ESG rising up the agenda as public demands greater clarity

Business leaders have been warned that public expectations for authentic and urgent action on environmental and social (ESG) issues remains high in the face of cost-of-living pressures.

It comes as new research found that in the UK more people understand the term greenwashing than they do the term ESG, and firms are shying away from publicising their ESG efforts for fear of being branded woke.

The survey and report spanning 12 countries highlights how inaction, combined with silence about their efforts, could cost businesses their customers.

The third annual ESG Monitor from SEC Newgate found that there has been a sharp increase in community interest in ESG issues, despite widespread concern about cost-of-living pressures.

Although ESG, as a term, appears to lack meaning for the UK general public, expectations for corporate action on ESG have reached a tipping point, suggesting that the need for action is no longer up for debate. Indeed, almost three quarters (70%) of people think it is important for companies to take action on ESG, whilst 63% think that companies should speak out on issues that are important to their employees and customers.

That said, authenticity is important for Britons with 60% not believing companies who say their overall purpose is more important than making a profit.

Speaking on the findings, Fiorenzo Tagliabue, Group CEO of SEC Newgate, said: “We know some companies are staying quiet about their actions because they’re worried about being accused of being ‘woke’.

“The clear thread that runs through our ESG Monitor in 2021 and 2022, and which is confirmed in the 2023 report, is that people care deeply about ESG and they expect corporates to show leadership in delivering positive environmental and social outcomes.

“The public wants action and wants companies to talk about what they’re doing. They think being a chief executive means acting like a leader.  Shying away from taking a position on issues that are important to their customers and employees is no longer an option.”

The survey found in the UK, only a quarter (26%) of respondents feel that the country is, overall, ‘on the right track’, with three quarters (74%) stating that they think the country is heading in the wrong direction. This is the lowest of any of the countries surveyed in the ESG Monitor, with the UK significantly more pessimistic than European and international counterparts. With the UK experiencing a cost-of-living crisis, intergenerational housing inequality, a declining NHS and dwindling confidence in the political system, it is perhaps unsurprising that only a quarter feel that the country is heading in the right direction – almost half the level of confidence shown globally.

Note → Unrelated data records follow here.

Simulation summary

Formula & Symmetry & Case & Method & Remark & Highest optical phonon frequency at Γ [cm-1] & experimental value \\
\hline
dialuminum trisulfide (Al2S3) & R-3c, No. 167 & +1.5% (0001) biaxial strain & PET-MAD-S 1.6 (machine-learned potential) & without LO-TO splitting & 412 & - \\
B2 iron monoaluminide & - & - & EAM (force field) & without LO-TO splitting & 268 & - \\
Li3Hg & Fm-3m, No. 225 & - & PET-OMat-S (machine-learned potential) & without LO-TO splitting & 348 & - \\
germanium disulphide (GeS2) & Ibam, No. 72 & - & rVV10 & without LO-TO splitting & 420 & - \\
Ti3Mo3Ge5 & Cm, No. 8 & - & PET-OMAD-S (machine-learned potential) & without LO-TO splitting & 332 & - \\
WGeSi & I4mm, No. 107 & pressure: 12 GPa & GGA-PBEsol & without LO-TO splitting & 397 & - \\
ScCu2 & I4/mmm, No. 139 & - & GGA-PBEsol & without LO-TO splitting & 266 & - \\
hexagonal close-packed elemental magnesium & - & -1.2% (11-20) biaxial strain & MEAM (force field) & without LO-TO splitting & 258 & unstrained Mg (hcp, P63/mmc): highest zone-centre phonon = 7.23 THz, or 241 cm⁻¹ (290 K, Γ3+ mode, from force-constant fit to measured phonon data) \\
TiGe & P63/mmc & on the lattice of SnGe & GGA-PBE & without LO-TO splitting & 155 & - \\
CuAlSSe & R3m, No. 160 & - & PET-MAD-S 1.6 (machine-learned potential) & without LO-TO splitting & 520 & - \\
LaZrTaO6 & P312, No. 149 & - & PET-OMat-S (machine-learned potential) & without LO-TO splitting & 711 & - \\
HfNbTiO6 & Imm2, No. 44 & - & MACE-MPA-0 (machine-learned potential) & without LO-TO splitting & 620 & - \\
First-principles data

r2SCAN gives the (010) facet of Ga2AlP2Sb (space group Imm2) (12.0 Å film) an E_vac − E_CBM of 4.28 eV.
r2SCAN gives the (110) surface of Na3BrI2 (space group I4/mmm) (6.3 Å film) a surface energy of 0.12 J m-2.
r2SCAN gives neutral Al on the In site in MgInAl (space group P4/nmm) (54-atom cell, from the pure elements) a formation energy of 0.35 eV.
r2SCAN gives Nb2Ir2GaSb (space group I-42d) a heat of formation of -0.68 eV per atom.
r2SCAN predicts that a neutral C interstitial in MgCu9In2 (space group C2/m) (36-atom cell) has an average DOS within approximately ±0.4 eV of the Fermi level of 0.326 states/eV per atom.
r2SCAN predicts that the (11-20) facet of CaCu2S2 (space group P-3m1) (7.7 Å film) has an ionization potential (IP) of 3.99 eV.
PBEsol+DMFT gives Mo substituting for Cu (site 1 of 2) in Cu3SbSe4 (space group I-42m) (6.67% Mo) a maximum dynamically screened moment of a d shell in the paramagnetic state of 0.740 μB and a highest instantaneous on-site magnetic moment of the d electrons of 1.874 μB.
PBEsol gives neutral Ge on the Au site (site 2 of 3) in La2Au4AgGe3 (space group P-4m2) (30-atom cell) an average DOS within approximately ±0.4 eV of the Fermi level of 0.398 states/eV per atom.
r2SCAN predicts that Ni3PtS4 (space group Fmmm) has a V/N of 16.4 A^3/atom.
PET-OMAD-S (machine-learned potential) gives Mg2InN (space group P63/mmc) a bulk modulus B of 64 GPa.
HISS gives Zr8C3N2 (space group C2/m) an average DOS within approximately ±0.4 eV of the Fermi level of 0.322 states/eV per atom.
r2SCAN predicts that a neutral Co vacancy (site 1 of 2) in RhCo3Al4 (space group P4/mmm) (32-atom cell, from the pure elements) (remark: doubtful: the cells may be in different spin or electronic states, so their differences needn't come from the stated change) has a formation energy of 1.12 eV.
vdW-DF3-opt1 gives a neutral C interstitial in BaInGe (space group P3m1) (27-atom cell) an average DOS within approximately ±0.4 eV of the Fermi level of 0.413 states/eV per atom.
vdW-DF-cx gives the (110) facet of Mg2ZnS2Se (space group Cmc21) (6.0 Å film) a calculated minimum vertical band gap of 3.156 eV.
HISS predicts that RhPt2Cu2Ni3 (space group C2/m) (remark: doubtful: it includes the strain energy of another functional's geometry) has a mixing energy relative to RhPt2Cu5 and RhPt2Ni5 in the I4/mmm structure of 275.0 meV atom⁻¹.
MACE-MPA-0 (machine-learned potential) predicts that the (100) surface of Rb2NiBr5 (space group I4mm) (11.1 Å film) has a surface energy of 0.08 J m-2.
r2SCAN predicts that S at the N position (site 6 of 8) in ZrTa4Nb3N8 (space group P3m1) (12.5% S) has a cell parameter a of 3.007 angstrom, a lattice parameter c of 23.25 angstrom, an avg. dopant–NN distance (6 neighbors) of 2.568 angstrom and a volume change per atom of 5.657 %.
PBEsol gives BaRuO4F (space group C2/m) a largest atomic spin magnetic moment of 0.404 μB.
r2SCAN gives Cs2Br2ClF3 (space group P3m1) a mixing energy relative to CsBrF2 and CsBrCl2 in the P63/mmc structure of 6.270 meV atom⁻¹.
r²SCAN+SOC gives IrPTe (space group Pca21) a calculated VBM–CBM gap of 0.89 eV.
PBEsol gives the (100) facet of K2S3 (potassium trisulfide) (space group Cmc21) (10.8 Å film) an E_vac − E_CBM of 3.41 eV.
HSE06 predicts that the (11-20) surface of LaAuZnAs2 (space group P3m1) (6.5 Å film) has an ionization potential (IP) of 4.31 eV.
r²SCAN+SOC gives a neutral Ti vacancy (site 3 of 4) in Ti4NbCN4 (space group R3m) (40-atom cell) an average DOS within approximately ±0.4 eV of the Fermi level of 0.351 states/eV per atom.
r2SCAN predicts that Sb at the Cu position in SrCu2B2O6 (space group I4/mcm) (1 in 8) (remark: not the ground state) has a cell parameter a of 8.995 angstrom, a lattice parameter c of 6.758 angstrom, an avg. dopant–NN distance (4 neighbors) of 2.084 angstrom and a volume change per atom of 1.135 %.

Despite high expectations on companies to undertake action on ESG issues and initiatives only a third (31%) believe that companies in the UK are using their power and influence for positive change.

Just over a fifth of people (23%) feel that large companies are performing well when it comes to acting responsibly on ESG. Considering the importance the community places on companies taking action on ESG, there is a clear imperative to act decisively and communicate this clearly to the community, to address this wide perceptions gap.

“This sets the scene for stronger interest in companies’ ESG actions and demands from the public that they should use their power and influence for good,” the survey explained. “In the current ‘polycrisis’ environment, those issues that can alleviate personal hardship feel more urgent than ESG issues, however a rising number (now 15%) class ‘acting decisively on climate change’ as one of their top three priorities for the UK’s future. Interest and awareness in ESG issues is rapidly gaining momentum in the UK, with almost half of people asked stating an interest, a significant improvement from last year’s ESG Monitor results (up by 9% in one year to 49%).”

However, the claims from companies about their ESG actions are also met with distrust and scepticism. Some 60% don’t believe companies who say their overall purpose is more important than making a profit. Almost half (49%) don’t trust what companies claim about their ESG activities or performance, a significant increase of 6% since 2022.

The issue of trust is further exposed by the salience of ‘greenwashing’– a term that has captured the imagination of the UK public – who connect more with this newer term than ‘ESG’. In the 2023 edition of the ESG monitor, 54% of respondents said they had heard of ‘greenwashing’ compared to 43% heard of ESG.  58% of respondents rated ‘greenwashing’ as a big problem in the UK.

Seven in ten people (68%) suggest that there should be a consistent approach for companies to report their ESG performance. 67% also agree that the government should be playing a bigger role to ensure there are better regulations for environmental marketing claims and that these should be enforced. It’s not just important but it is critical that companies communicate better in order to break down the trust barriers – 65% calling on companies to communicate more clearly for consumers and investors.